And for that prolonged suffering, the survivors have blamed both their own government and Dow. The government for negotiating a low compensation and then ignoring them. Dow, because 16 years after the tragedy it bought the Union Carbide Corporation, an American company that had a majority stake in the pesticide plant that leaked the lethal methyl isocyanate gas.
The rest of the Indian subsidiary was owned by Indian investors and financial institutions. Ten years after the tragedy, the subsidiary, Union Carbide India Ltd, was sold to an Indian company now called Eveready Industries.
But the anger of survivors, activists and now even the government has now primarily been focused on Dow, and the company's high-profile Olympic sponsorship has re-energized their desperate fight for justice.

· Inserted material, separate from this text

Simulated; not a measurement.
{"formula": "C30H30N2O16Y2", "space_group": "P-1", "property": "band gap", "method": {"name": "HSE06, without phonons or spin–orbit coupling, but for the values that name the coupling", "program": "dft", "known_error": "In our tests on crystals other than halides to which it gave 4 to 6 eV, HSE06 missed 14 measured band gaps by 0.4 eV on average, nearly always too narrow, and 28 edges of absorption by as much, either way."}, "notes": ["Coordinates of k are in the reciprocal axes of the conventional cell."], "caution": "The crystal's structure or ground state is in some doubt; see the notes after the results.", "structure": {"cell": {"a": 8.499, "b": 10.203, "c": 10.746, "alpha": 61.94, "beta": 71.1, "gamma": 83.46}, "sites": [["N", "2i", 0.1219, 0.2252, 0.2925], ["H", "2i", 0.0883, 0.91, 0.5524], ["H", "2i", 0.0337, 0.7728, 0.5118], ["H", "2i", 0.0346, 0.3321, 0.8877], ["H", "2i", 0.0565, 0.1516, 0.1632], ["H", "2i", 0.0747, 0.4141, 0.6118], ["H", "2i", 0.1279, 0.7202, 0.6521], ["H", "2i", 0.1396, 0.1626, 0.7333], ["H", "2i", 0.1657, 0.0224, 0.2833], ["H", "2i", 0.2502, 0.6211, 0.9815], ["H", "2i", 0.2301, 0.4197, 0.6612], ["H", "2i", 0.2972, 0.9706, 0.8894], ["H", "2i", 0.2733, 0.1806, 0.1208], ["H", "2i", 0.3475, 0.3397, 0.175], ["H", "2i", 0.4688, 0.739, 0.6964], ["H", "2i", 0.5188, 0.9446, 0.7448], ["Y", "2i", 0.3688, 0.5653, 0.3411], ["C", "2i", 0.0415, 0.7962, 0.5986], ["C", "2i", 0.0173, 0.4063, 0.9364], ["C", "2i", 0.0791, 0.0911, 0.85], ["C", "2i", 0.0886, 0.892, 0.0862], ["C", "2i", 0.1405, 0.5691, 0.9894], ["C", "2i", 0.1576, 0.4744, 0.9258], ["C", "2i", 0.167, 0.9841, 0.9362], ["C", "2i", 0.1826, 0.7714, 0.1749], ["C", "2i", 0.1562, 0.14, 0.2105], ["C", "2i", 0.2323, 0.3249, 0.2652], ["C", "2i", 0.3258, 0.4449, 0.8473], ["C", "2i", 0.4478, 0.7637, 0.4409], ["C", "2i", 0.4844, 0.8533, 0.6107], ["C", "2i", 0.4757, 0.8852, 0.472], ["C", "2i", 0.5099, 0.9676, 0.6382], ["O", "2i", 0.1115, 0.6887, 0.3124], ["O", "2i", 0.1821, 0.4664, 0.5789], ["O", "2i", 0.2092, 0.398, 0.3348], ["O", "2i", 0.33, 0.7507, 0.1131], ["O", "2i", 0.3398, 0.3639, 0.7833], ["O", "2i", 0.3859, 0.7954, 0.3392], ["O", "2i", 0.4529, 0.502, 0.8423], ["O", "2i", 0.4845, 0.6313, 0.517]], "relaxed_in": "r²SCAN+rVV10", "starting_structure": "a measured one from the Crystallography Open Database"}, "values": {"band_gap_eV": 4.39, "gap_type": "direct", "valence_top_at": "zone-boundary point k = (0.5, 0, 0.5)", "conduction_bottom_at": "zone-boundary point k = (0.5, 0, 0.5)", "least_direct_gap_eV": 4.39, "band_gap_with_spin_orbit_eV": 4.39}, "ground_state": {"method": "r²SCAN+rVV10", "program": "dft", "energy_above_hull_meV_per_atom": 147, "band_gap_eV": 3.49, "magnetic_order": "none"}, "notes_on_the_results": {"notes": ["Spin–orbit coupling doesn't change the gap in r²SCAN on this structure, and so is taken not to change HSE06's.", "The remaining notes are on the crystal's structure and ground state.", "Its volume ends 6% smaller than in the measured structure from which it began."]}, "run_times": {"this_property": ["HSE06 single point with band energies (80 atoms, 8 k-points, bands at 4 k-points): 38 s on 32 vCPUs (AMD EPYC).", "r²SCAN single point, 2 runs (80 atoms): 10 s (18 k-points) and 24 s (60 k-points) on 16 vCPUs (AMD EPYC).", "r²SCAN single point with band energies, 2 runs (80 atoms, 18 k-points): 25 s (bands at 45 k-points) and 38 s (bands at 70 k-points) on 16 vCPUs (AMD EPYC).", "r²SCAN+SOC single point with band energies (80 atoms, 18 k-points, with a search for the band edges over many further k-points): 42 s on 16 vCPUs (AMD EPYC).", "Together these used 57 vCPU-minutes.", "Of these, the runs added for a study of the band edges with spin–orbit coupling (methods run: r²SCAN, r²SCAN+SOC) used 37 vCPU-minutes.", "A calculation may also rest on runs that weren't added for it."]}}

They blocked trains by laying on rail tracks, wrote impassioned letters to officials and athletes, pushed the Indian Olympic Association and the sports ministry to lobby the International Olympic Committee to drop Dow as a sponsor. The sports ministry also hinted that a boycott could be an option.
Dow, which is sponsoring a $11 million decorative wrap that will sheathe London's Olympic Stadium, has long denied responsibility for the gas disaster. Dow says the legal case was resolved when Union Carbide settled with the Indian government for $470 million in 1989, a decade before it bought the company. It says all responsibility for the factory and any lingering contamination now rests with the state of Madhya Pradesh, of which Bhopal is the capital.
As the case has garnered renewed national attention and sympathy in India, the state's position has dramatically changed.
In 2009, Babulal Gaur, the state minister for Gas Relief and Rehabilitation told The Associated Press that the birth defects in the victims' children were mostly caused by poverty. He acknowledged the state owned the land where the now-shuttered plant stands.
However, on Tuesday he called Dow a "murderous" company and said the health woes of the survivors and their families were its responsibility.
Eveready, the Indian company that now owns the subsidiary that directly controlled the plant, has no responsibility, he said.
Survivors and the activists who support them argue that Dow's legal responsibilities are far from over. In recent years, the government has revived the case against Dow.
In February 2011, India's Supreme Court issued notices to Dow Chemicals and Union Carbide Corp. saying it will begin hearings on a government petition asking for an additional $1.7 billion in compensation for the victims.
Activists say its purchase of Union Carbide also makes Dow responsible for lingering contamination and other issues.
The IOC says Dow was not responsible for the gas leak and would continue as an Olympic sponsor. British Prime Minister David Cameron has backed that decision.